[INSTRUCTIONS FOR THE TASK]
Reproduce, exactly and in full, only the lines below from the one containing "spin-polarized, relaxed in r2SCAN" through the one containing "cell, relaxed in r2SCAN".

▬▬▬▬▬▬▬▬▬▬

Relaxed structures: ScGa4AlN6

One point defect at a time was put into ScGa4AlN6: N vacancy (site 4 of 6); Sc-on-Ga antisite (site 1 of 4). The perfect cell has 36 atoms. Its lattice was held, and the atoms relaxed.

ScGa4AlN6 (P3m1), relaxed in HSE06 (VASP):
{"group": "P3m1", "cell": {"a": 3.218, "c": 15.66}, "sites": [["Al", "1c", "2/3", "1/3", 0.9996], ["Ga", "1a", 0, 0, 0.1602], ["Ga", "1a", 0, 0, 0.8392], ["Ga", "1c", "2/3", "1/3", 0.3245], ["Ga", "1c", "2/3", "1/3", 0.6749], ["N", "1a", 0, 0, 0.2854], ["N", "1a", 0, 0, 0.6344], ["N", "1a", 0, 0, 0.9646], ["N", "1c", "2/3", "1/3", 0.1205], ["N", "1c", "2/3", "1/3", 0.4486], ["N", "1c", "2/3", "1/3", 0.8], ["Sc", "1a", 0, 0, 0.4979]]}

ScGa4AlN6 (P3m1), relaxed in PBEsol (VASP):
{"group": "P3m1", "cell": {"a": 3.214, "c": 15.667}, "sites": [["Al", "1b", "1/3", "2/3", 0.0006], ["Ga", "1a", 0, 0, 0.1611], ["Ga", "1a", 0, 0, 0.8394], ["Ga", "1b", "1/3", "2/3", 0.3256], ["Ga", "1b", "1/3", "2/3", 0.675], ["N", "1a", 0, 0, 0.0357], ["N", "1a", 0, 0, 0.3659], ["N", "1a", 0, 0, 0.7143], ["N", "1b", "1/3", "2/3", 0.2004], ["N", "1b", "1/3", "2/3", 0.5511], ["N", "1b", "1/3", "2/3", 0.8793], ["Sc", "1a", 0, 0, 0.5016]]}

ScGa4AlN6 (P3m1), relaxed in r2SCAN (VASP):
{"group": "P3m1", "cell": {"a": 3.221, "c": 15.707}, "sites": [["Al", "1c", "2/3", "1/3", 0.9995], ["Ga", "1a", 0, 0, 0.1602], ["Ga", "1a", 0, 0, 0.8394], ["Ga", "1c", "2/3", "1/3", 0.3245], ["Ga", "1c", "2/3", "1/3", 0.6751], ["N", "1a", 0, 0, 0.2852], ["N", "1a", 0, 0, 0.6346], ["N", "1a", 0, 0, 0.9648], ["N", "1c", "2/3", "1/3", 0.1201], ["N", "1c", "2/3", "1/3", 0.4483], ["N", "1c", "2/3", "1/3", 0.8001], ["Sc", "1a", 0, 0, 0.4982]]}

A neutral N vacancy (site 4 of 6) in ScGa4AlN6 (P3m1), 36-atom cell, spin-polarized, relaxed in HSE06 (VASP):
{"group": "P31m", "cell": {"a": 5.573, "c": 15.66}, "sites": [["Al", "1a", 0, 0, 0.0004], ["Al", "2b", "1/3", "2/3", 0.0003], ["Ga", "1a", 0, 0, 0.3296], ["Ga", "1a", 0, 0, 0.6658], ["Ga", "2b", "1/3", "2/3", 0.3267], ["Ga", "2b", "1/3", "2/3", 0.6749], ["Ga", "3c", 0, 0.6674, 0.162], ["Ga", "3c", 0, 0.6679, 0.8385], ["N", "1a", 0, 0, 0.2027], ["N", "1a", 0, 0, 0.8792], ["N", "2b", "1/3", "2/3", 0.2014], ["N", "2b", "1/3", "2/3", 0.5479], ["N", "2b", "1/3", "2/3", 0.8788], ["N", "3c", 0, 0.6631, 0.3681], ["N", "3c", 0, 0.6668, 0.036], ["N", "3c", 0, 0.6669, 0.7127], ["Sc", "3c", 0, 0.6814, 0.5031]]}

A neutral N vacancy (site 4 of 6) in ScGa4AlN6 (P3m1), 36-atom cell, spin-polarized, relaxed in PBEsol (VASP):
{"group": "P31m", "cell": {"a": 5.567, "c": 15.667}, "sites": [["Al", "1a", 0, 0, 0.0006], ["Al", "2b", "1/3", "2/3", 0.0004], ["Ga", "1a", 0, 0, 0.3303], ["Ga", "1a", 0, 0, 0.6638], ["Ga", "2b", "1/3", "2/3", 0.3274], ["Ga", "2b", "1/3", "2/3", 0.6743], ["Ga", "3c", 0, 0.6674, 0.1623], ["Ga", "3c", 0, 0.6682, 0.8378], ["N", "1a", 0, 0, 0.2034], ["N", "1a", 0, 0, 0.879], ["N", "2b", "1/3", "2/3", 0.202], ["N", "2b", "1/3", "2/3", 0.5478], ["N", "2b", "1/3", "2/3", 0.8783], ["N", "3c", 0, 0.6632, 0.3689], ["N", "3c", 0, 0.6668, 0.0363], ["N", "3c", 0, 0.6677, 0.712], ["Sc", "3c", 0, 0.6811, 0.5032]]}

A neutral N vacancy (site 4 of 6) in ScGa4AlN6 (P3m1), 36-atom cell, spin-polarized, relaxed in r2SCAN (VASP):
{"group": "P31m", "cell": {"a": 5.579, "c": 15.707}, "sites": [["Al", "1a", 0, 0, 0.0005], ["Al", "2b", "1/3", "2/3", 0.0003], ["Ga", "1a", 0, 0, 0.3296], ["Ga", "1a", 0, 0, 0.6645], ["Ga", "2b", "1/3", "2/3", 0.3269], ["Ga", "2b", "1/3", "2/3", 0.6748], ["Ga", "3c", 0, 0.6673, 0.1618], ["Ga", "3c", 0, 0.668, 0.8382], ["N", "1a", 0, 0, 0.2029], ["N", "1a", 0, 0, 0.8795], ["N", "2b", "1/3", "2/3", 0.2016], ["N", "2b", "1/3", "2/3", 0.5481], ["N", "2b", "1/3", "2/3", 0.879], ["N", "3c", 0, 0.6632, 0.3684], ["N", "3c", 0, 0.6668, 0.0358], ["N", "3c", 0, 0.6673, 0.7125], ["Sc", "3c", 0, 0.6829, 0.5033]]}

A neutral Sc-on-Ga antisite (site 1 of 4) in ScGa4AlN6 (P3m1), 36-atom cell, relaxed in HSE06 (VASP):
{"group": "P31m", "cell": {"a": 5.573, "c": 15.66}, "sites": [["Al", "3c", 0, 0.3403, 0.0018], ["Ga", "1a", 0, 0, 0.1594], ["Ga", "2b", "1/3", "2/3", 0.1625], ["Ga", "2b", "1/3", "2/3", 0.8396], ["Ga", "3c", 0, 0.3317, 0.3251], ["Ga", "3c", 0, 0.335, 0.6736], ["N", "1a", 0, 0, 0.0324], ["N", "1a", 0, 0, 0.3667], ["N", "1a", 0, 0, 0.7099], ["N", "2b", "1/3", "2/3", 0.0382], ["N", "2b", "1/3", "2/3", 0.3641], ["N", "2b", "1/3", "2/3", 0.714], ["N", "3c", 0, 0.3314, 0.2001], ["N", "3c", 0, 0.3364, 0.5498], ["N", "3c", 0, 0.3539, 0.882], ["Sc", "1a", 0, 0, 0.5034], ["Sc", "1a", 0, 0, 0.8436], ["Sc", "2b", "1/3", "2/3", 0.5001]]}

A neutral Sc-on-Ga antisite (site 1 of 4) in ScGa4AlN6 (P3m1), 36-atom cell, relaxed in PBEsol (VASP):
{"group": "P31m", "cell": {"a": 5.567, "c": 15.667}, "sites": [["Al", "3c", 0, 0.3398, 0.002], ["Ga", "1a", 0, 0, 0.1597], ["Ga", "2b", "1/3", "2/3", 0.1627], ["Ga", "2b", "1/3", "2/3", 0.8391], ["Ga", "3c", 0, 0.3317, 0.3256], ["Ga", "3c", 0, 0.335, 0.6732], ["N", "1a", 0, 0, 0.0328], ["N", "1a", 0, 0, 0.3672], ["N", "1a", 0, 0, 0.7096], ["N", "2b", "1/3", "2/3", 0.0384], ["N", "2b", "1/3", "2/3", 0.3645], ["N", "2b", "1/3", "2/3", 0.7137], ["N", "3c", 0, 0.3314, 0.2006], ["N", "3c", 0, 0.3365, 0.5497], ["N", "3c", 0, 0.3533, 0.8818], ["Sc", "1a", 0, 0, 0.5031], ["Sc", "1a", 0, 0, 0.8428], ["Sc", "2b", "1/3", "2/3", 0.4998]]}

A neutral Sc-on-Ga antisite (site 1 of 4) in ScGa4AlN6 (P3m1), 36-atom cell, relaxed in r2SCAN (VASP):
{"group": "P31m", "cell": {"a": 5.579, "c": 15.707}, "sites": [["Al", "3c", 0, 0.3402, 0.0019], ["Ga", "1a", 0, 0, 0.1594], ["Ga", "2b", "1/3", "2/3", 0.1623], ["Ga", "2b", "1/3", "2/3", 0.8395], ["Ga", "3c", 0, 0.3318, 0.325], ["Ga", "3c", 0, 0.3348, 0.6735], ["N", "1a", 0, 0, 0.0323], ["N", "1a", 0, 0, 0.3666], ["N", "1a", 0, 0, 0.7098], ["N", "2b", "1/3", "2/3", 0.038], ["N", "2b", "1/3", "2/3", 0.3641], ["N", "2b", "1/3", "2/3", 0.7141], ["N", "3c", 0, 0.3314, 0.2002], ["N", "3c", 0, 0.3363, 0.5501], ["N", "3c", 0, 0.3542, 0.8824], ["Sc", "1a", 0, 0, 0.503], ["Sc", "1a", 0, 0, 0.8435], ["Sc", "2b", "1/3", "2/3", 0.4999]]}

▬▬▬▬▬▬▬▬▬▬

[ANSWER TO THIS EXERCISE]
A neutral N vacancy (site 4 of 6) in ScGa4AlN6 (P3m1), 36-atom cell, spin-polarized, relaxed in r2SCAN (VASP):
{"group": "P31m", "cell": {"a": 5.579, "c": 15.707}, "sites": [["Al", "1a", 0, 0, 0.0005], ["Al", "2b", "1/3", "2/3", 0.0003], ["Ga", "1a", 0, 0, 0.3296], ["Ga", "1a", 0, 0, 0.6645], ["Ga", "2b", "1/3", "2/3", 0.3269], ["Ga", "2b", "1/3", "2/3", 0.6748], ["Ga", "3c", 0, 0.6673, 0.1618], ["Ga", "3c", 0, 0.668, 0.8382], ["N", "1a", 0, 0, 0.2029], ["N", "1a", 0, 0, 0.8795], ["N", "2b", "1/3", "2/3", 0.2016], ["N", "2b", "1/3", "2/3", 0.5481], ["N", "2b", "1/3", "2/3", 0.879], ["N", "3c", 0, 0.6632, 0.3684], ["N", "3c", 0, 0.6668, 0.0358], ["N", "3c", 0, 0.6673, 0.7125], ["Sc", "3c", 0, 0.6829, 0.5033]]}

A neutral Sc-on-Ga antisite (site 1 of 4) in ScGa4AlN6 (P3m1), 36-atom cell, relaxed in HSE06 (VASP):
{"group": "P31m", "cell": {"a": 5.573, "c": 15.66}, "sites": [["Al", "3c", 0, 0.3403, 0.0018], ["Ga", "1a", 0, 0, 0.1594], ["Ga", "2b", "1/3", "2/3", 0.1625], ["Ga", "2b", "1/3", "2/3", 0.8396], ["Ga", "3c", 0, 0.3317, 0.3251], ["Ga", "3c", 0, 0.335, 0.6736], ["N", "1a", 0, 0, 0.0324], ["N", "1a", 0, 0, 0.3667], ["N", "1a", 0, 0, 0.7099], ["N", "2b", "1/3", "2/3", 0.0382], ["N", "2b", "1/3", "2/3", 0.3641], ["N", "2b", "1/3", "2/3", 0.714], ["N", "3c", 0, 0.3314, 0.2001], ["N", "3c", 0, 0.3364, 0.5498], ["N", "3c", 0, 0.3539, 0.882], ["Sc", "1a", 0, 0, 0.5034], ["Sc", "1a", 0, 0, 0.8436], ["Sc", "2b", "1/3", "2/3", 0.5001]]}

A neutral Sc-on-Ga antisite (site 1 of 4) in ScGa4AlN6 (P3m1), 36-atom cell, relaxed in PBEsol (VASP):
{"group": "P31m", "cell": {"a": 5.567, "c": 15.667}, "sites": [["Al", "3c", 0, 0.3398, 0.002], ["Ga", "1a", 0, 0, 0.1597], ["Ga", "2b", "1/3", "2/3", 0.1627], ["Ga", "2b", "1/3", "2/3", 0.8391], ["Ga", "3c", 0, 0.3317, 0.3256], ["Ga", "3c", 0, 0.335, 0.6732], ["N", "1a", 0, 0, 0.0328], ["N", "1a", 0, 0, 0.3672], ["N", "1a", 0, 0, 0.7096], ["N", "2b", "1/3", "2/3", 0.0384], ["N", "2b", "1/3", "2/3", 0.3645], ["N", "2b", "1/3", "2/3", 0.7137], ["N", "3c", 0, 0.3314, 0.2006], ["N", "3c", 0, 0.3365, 0.5497], ["N", "3c", 0, 0.3533, 0.8818], ["Sc", "1a", 0, 0, 0.5031], ["Sc", "1a", 0, 0, 0.8428], ["Sc", "2b", "1/3", "2/3", 0.4998]]}

A neutral Sc-on-Ga antisite (site 1 of 4) in ScGa4AlN6 (P3m1), 36-atom cell, relaxed in r2SCAN (VASP):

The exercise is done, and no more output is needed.